- [TASK INSTRUCTIONS]:
The whole of the data must be transcribed exactly.

- [INFORMATION PROVIDED]:

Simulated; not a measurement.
{"formula": "C2H2O4·2H2O", "space_group": "P2_1/c", "property": "refractive index and optical absorption", "method": {"name": "r²SCAN+rVV10 by independent particles, moved to HSE06's gap, without excitons, local fields, phonons or spin–orbit coupling", "program": "dft", "known_error": "In our tests on three crystals of molecules or rare-gas atoms the refractive index was 6 to 9% too high, partly because their relaxed cells are denser than the measured ones."}, "notes": ["The onsets rest on HSE06's gap, which is too narrow in such crystals, and leave out excitons, which lower a real edge and so take back much of that error, or reverse it. In our two tests, that gap lay 0.3 and 0.4 eV above the measured edge of absorption.", "Coordinates of k are in the reciprocal axes of the conventional cell.", "The remaining notes are on the crystal's structure and ground state.", "In a crystal of molecules, the gap in r²SCAN+rVV10 was typically 35 to 45% narrower than by G₀W₀ in our tests."], "values": {"refractive_index_at_long_wavelengths": 1.56, "electronic_permittivity": 2.42, "refractive_index_at_589_nm": 1.57, "refractive_index_at_589_nm_by_polarisation": {"at 50° from c": 1.52, "at 38° from a": 1.58, "along b": 1.61}, "birefringence_at_long_wavelengths": 0.092, "birefringence_at_589_nm": 0.096, "abbe_number": 58, "onset_of_direct_absorption_at_1_per_μm_eV": 5.69, "onset_above_band_gap_eV": 0.26, "onset_of_direct_absorption_at_10_per_μm_eV": 6.48, "direct_absorption_at_589_nm_per_μm": 0, "efficiency_of_an_ideal_solar_cell_0.5_μm_thick_by_direct_absorption_percent": 0.0}, "structure": {"cell": {"a": 5.067, "b": 4.845, "c": 9.57, "beta": 102.87}, "sites": [["C", "4e", 0.0977, 0.016, 0.4497], ["H", "4e", 0.1919, 0.6449, 0.7822], ["H", "4e", 0.2978, 0.0418, 0.1019], ["H", "4e", 0.497, 0.2024, 0.8494], ["O", "4e", 0.0638, 0.6728, 0.8519], ["O", "4e", 0.2633, 0.2036, 0.4653], ["O", "4e", 0.3451, 0.6096, 0.6707]], "relaxed_in": "r²SCAN+rVV10", "starting_structure": "a calculated one from the Materials Project"}, "ground_state": {"method": "r²SCAN+rVV10", "program": "dft", "energy_above_hull_meV_per_atom": 47, "magnetic_order": "none"}, "notes_on_the_results": {"notes": ["Every transition is moved up by 1.38 eV, which makes the least direct gap 5.51 eV, as in HSE06. The band gap in HSE06 is 5.44 eV, and without phonons nothing is absorbed between the two.", "The transition across r²SCAN+rVV10's least direct gap, at a point near k = (0.5, 0.44, 0), is forbidden or nearly so: its Kane energy 2|p|²/m is under 0.01 eV. The first transition at that point whose mean Kane energy is 1 eV or more lies 1.36 eV higher.", "Some polarisation reaches 1 per μm at 5.66 eV, and at 5.78 eV all of them do, a spread of 0.12 eV. The first polarisation lies at 29° from a and the last at 14° from c, 87° apart. In between, the strongest absorption falls back to 1.9 per μm, at 5.78 eV.", "Up to 13 eV, the mean ε₂, smoothed by 0.1 eV, has peaks of 2.2 at 7.2 eV, 1.9 at 9.8 eV and 2.8 at 10.6 eV."]}, "run_times": {"this_property": ["HSE06 single point with band energies (28 atoms, 24 k-points, bands at 8 k-points): 15 s on 16 vCPUs (Intel Xeon).", "r²SCAN+rVV10 single point with independent-particle optics (28 atoms, 72 k-points, 36-point k-mesh for the optics, 111 bands, k·p interpolation between the k-points): 27 s on 16 vCPUs (Intel Xeon).", "r²SCAN+rVV10 single point with independent-particle optics (28 atoms, 72 k-points, 1 k-point for the optics, 41 empty bands): 14 s on 16 vCPUs (Intel Xeon).", "Together these used 15 vCPU-minutes."]}}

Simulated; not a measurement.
{"formula": "Ag4SbS5", "space_group": "I4/m", "property": "plasma frequency and Fermi velocity", "method": {"name": "r²SCAN", "program": "The DFT code and BoltzTraP2 26.3.1", "known_error": "In our tests on 28 metals, its plasma frequencies missed the measured ones by 13% in the median and were mostly too high, most of all in the magnets Fe and FeSn, at 1.7 and 2.6 times the measured."}, "notes": ["BoltzTraP2 interpolated the bands from 395 irreducible k-points. The sums over the Fermi surface are at 300 K, without spin–orbit coupling. The plasma frequency is Drude's, unscreened. All electrons are taken to have one mean free path λ, which isn't calculated. Correlations that make electrons heavier are left out."], "structure": {"cell": {"a": 8.567, "c": 5.261}, "sites": [["Ag", "8h", 0.2047, 0.3961, 0], ["Sb", "2a", 0, 0, 0], ["S", "2b", 0, 0, 0.5], ["S", "8h", 0.0798, 0.7083, 0]], "relaxed_in": "r²SCAN", "starting_structure": "a calculated one from the Alexandria database"}, "values": {"plasma_frequency_eV": 3.39, "rms_fermi_velocity_1e5_m_per_s": 4.25, "resistivity_times_mean_free_path_1e-16_ohm_m2": 19.7, "lowest_plasma_frequency_eV": 2.35, "highest_plasma_frequency_eV": 4.84, "resistivity_times_mean_free_path_along_best_axis_1e-16_ohm_m2": 10.6, "resistivity_times_mean_free_path_along_worst_axis_1e-16_ohm_m2": 34.7}, "ground_state": {"method": "r²SCAN", "program": "dft", "energy_above_hull_meV_per_atom": 58, "magnetic_order": "none"}, "notes_on_the_results": {"notes": ["The plasma frequency is 2.35 eV in the ab plane and 4.84 along c, with a root mean square of 3.39. On their own k-mesh, these sums have 0.47 states per eV and atom at the Fermi level.", "The resistivity times λ is 34.7 × 10⁻¹⁶ Ω m² in the ab plane and 10.6 along c, with a harmonic mean of 19.7."]}, "run_times": {"this_property": ["r²SCAN single point with band energies (10 atoms, 256 k-points, bands at 60 k-points): 23 s on 4 vCPUs (Intel Xeon).", "r²SCAN single point with band energies, 4 runs (10 atoms, 256 k-points): from 11 s (bands at 168 k-points) to 20 s (bands at 320 k-points) on 16 vCPUs (Intel Xeon), summing to 60 s.", "BoltzTraP2, band interpolation and Boltzmann transport, 3 runs (10 atoms, 5 bands): from 3 s (60 irreducible k-points) to 4 s (395 irreducible k-points) on 4 vCPUs (Intel Xeon), summing to 10 s.", "Together these used 18 vCPU-minutes."]}}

- [EXERCISE RESPONSE]:
Simulated; not a measurement.
{"formula": "C2H2O4·2H2O", "space_group": "P2_1/c", "property": "refractive index and optical absorption", "method": {"name": "r²SCAN+rVV10 by independent particles, moved to HSE06's gap, without excitons, local fields, phonons or spin–orbit coupling", "program": "dft", "known_error": "In our tests on three crystals of molecules or rare-gas atoms the refractive index was 6 to 9% too high, partly because their relaxed cells are denser than the measured ones."}, "notes": ["The onsets rest on HSE06's gap, which is too narrow in such crystals, and leave out excitons, which lower a real edge and so take back much of that error, or reverse it. In our two tests, that gap lay 0.3 and 0.4 eV above the measured edge of absorption.", "Coordinates of k are in the reciprocal axes of the conventional cell.", "The remaining notes are on the crystal's structure and ground state.", "In a crystal of molecules, the gap in r²SCAN+rVV10 was typically 35 to 45% narrower than by G₀W₀ in our tests."], "values": {"refractive_index_at_long_wavelengths": 1.56, "electronic_permittivity": 2.42, "refractive_index_at_589_nm": 1.57, "refractive_index_at_589_nm_by_polarisation": {"at 50° from c": 1.52, "at 38° from a": 1.58, "along b": 1.61}, "birefringence_at_long_wavelengths": 0.092, "birefringence_at_589_nm": 0.096, "abbe_number": 58, "onset_of_direct_absorption_at_1_per_μm_eV": 5.69, "onset_above_band_gap_eV": 0.26, "onset_of_direct_absorption_at_10_per_μm_eV": 6.48, "direct_absorption_at_589_nm_per_μm": 0, "efficiency_of_an_ideal_solar_cell_0.5_μm_thick_by_direct_absorption_percent": 0.0}, "structure": {"cell": {"a": 5.067, "b": 4.845, "c": 9.57, "beta": 102.87}, "sites": [["C", "4e", 0.0977, 0.016, 0.4497], ["H", "4e", 0.1919, 0.6449, 0.7822], ["H", "4e", 0.2978, 0.0418, 0.1019], ["H", "4e", 0.497, 0.2024, 0.8494], ["O", "4e", 0.0638, 0.6728, 0.8519], ["O", "4e", 0.2633, 0.2036, 0.4653], ["O", "4e", 0.3451, 0.6096, 0.6707]], "relaxed_in": "r²SCAN+rVV10", "starting_structure": "a calculated one from the Materials Project"}, "ground_state": {"method": "r²SCAN+rVV10", "program": "dft", "energy_above_hull_meV_per_atom": 47, "magnetic_order": "none"}, "notes_on_the_results": {"notes": ["Every transition is moved up by 1.38 eV, which makes the least direct gap 5.51 eV, as in HSE06. The band gap in HSE06 is 5.44 eV, and without phonons nothing is absorbed between the two.", "The transition across r²SCAN+rVV10's least direct gap, at a point near k = (0.5, 0.44, 0), is forbidden or nearly so: its Kane energy 2|p|²/m is under 0.01 eV. The first transition at that point whose mean Kane energy is 1 eV or more lies 1.36 eV higher.", "Some polarisation reaches 1 per μm at 5.66 eV, and at 5.78 eV all of them do, a spread of 0.12 eV. The first polarisation lies at 29° from a and the last at 14° from c, 87° apart. In between, the strongest absorption falls back to 1.9 per μm, at 5.78 eV.", "Up to 13 eV, the mean ε₂, smoothed by 0.1 eV, has peaks of 2.2 at 7.2 eV, 1.9 at 9.8 eV and 2.8 at 10.6 eV."]}, "run_times": {"this_property": ["HSE06 single point with band energies (28 atoms, 24 k-points, bands at 8 k-points): 15 s on 16 vCPUs (Intel Xeon).", "r²SCAN+rVV10 single point with independent-particle optics (28 atoms, 72 k-points, 36-point k-mesh for the optics, 111 bands, k·p interpolation between the k-points): 27 s on 16 vCPUs (Intel Xeon).", "r²SCAN+rVV10 single point with independent-particle optics (28 atoms, 72 k-points, 1 k-point for the optics, 41 empty bands): 14 s on 16 vCPUs (Intel Xeon).", "Together these used 15 vCPU-minutes."]}}

Simulated; not a measurement.
{"formula": "Ag4SbS5", "space_group": "I4/m", "property": "plasma frequency and Fermi velocity", "method": {"name": "r²SCAN", "program": "The DFT code and BoltzTraP2 26.3.1", "known_error": "In our tests on 28 metals, its plasma frequencies missed the measured ones by 13% in the median and were mostly too high, most of all in the magnets Fe and FeSn, at 1.7 and 2.6 times the measured."}, "notes": ["BoltzTraP2 interpolated the bands from 395 irreducible k-points. The sums over the Fermi surface are at 300 K, without spin–orbit coupling. The plasma frequency is Drude's, unscreened. All electrons are taken to have one mean free path λ, which isn't calculated. Correlations that make electrons heavier are left out."], "structure": {"cell": {"a": 8.567, "c": 5.261}, "sites": [["Ag", "8h", 0.2047, 0.3961, 0], ["Sb", "2a", 0, 0, 0], ["S", "2b", 0, 0, 0.5], ["S", "8h", 0.0798, 0.7083, 0]], "relaxed_in": "r²SCAN", "starting_structure": "a calculated one from the Alexandria database"}, "values": {"plasma_frequency_eV": 3.39, "rms_fermi_velocity_1e5_m_per_s": 4.25, "resistivity_times_mean_free_path_1e-16_ohm_m2": 19.7, "lowest_plasma_frequency_eV": 2.35, "highest_plasma_frequency_eV": 4.84, "resistivity_times_mean_free_path_along_best_axis_1e-16_ohm_m2": 10.6, "resistivity_times_mean_free_path_along_worst_axis_1e-16_ohm_m2": 34.7}, "ground_state": {"method": "r²SCAN", "program": "dft", "energy_above_hull_meV_per_atom": 58, "magnetic_order": "none"}, "notes_on_the_results": {"notes": ["The plasma frequency is 2.35 eV in the ab plane and 4.84 along c, with a root mean square of 3.39. On their own k-mesh, these sums have 0.47 states per eV and atom at the Fermi level.", "The resistivity times λ is 34.7 × 10⁻¹⁶ Ω m² in the ab plane and 10.6 along c, with a harmonic mean of 19.7."]}, "run_times": {"this_property": ["r²SCAN single point with band energies (10 atoms, 256 k-points, bands at 60 k-points): 23 s on 4 vCPUs (Intel Xeon).", "r²SCAN single point with band energies, 4 runs (10 atoms, 256 k-points): from 11 s (bands at 168 k-points) to 20 s (bands at 320 k-points) on 16 vCPUs (Intel Xeon), summing to 60 s.", "BoltzTraP2, band interpolation and Boltzmann transport, 3 runs (10 atoms, 5 bands): from 3 s (60 irreducible k-points) to 4 s (395 irreducible k-points) on 4 vCPUs (Intel Xeon), summing to 10 s.", "Together these used 18 vCPU-minutes."]}}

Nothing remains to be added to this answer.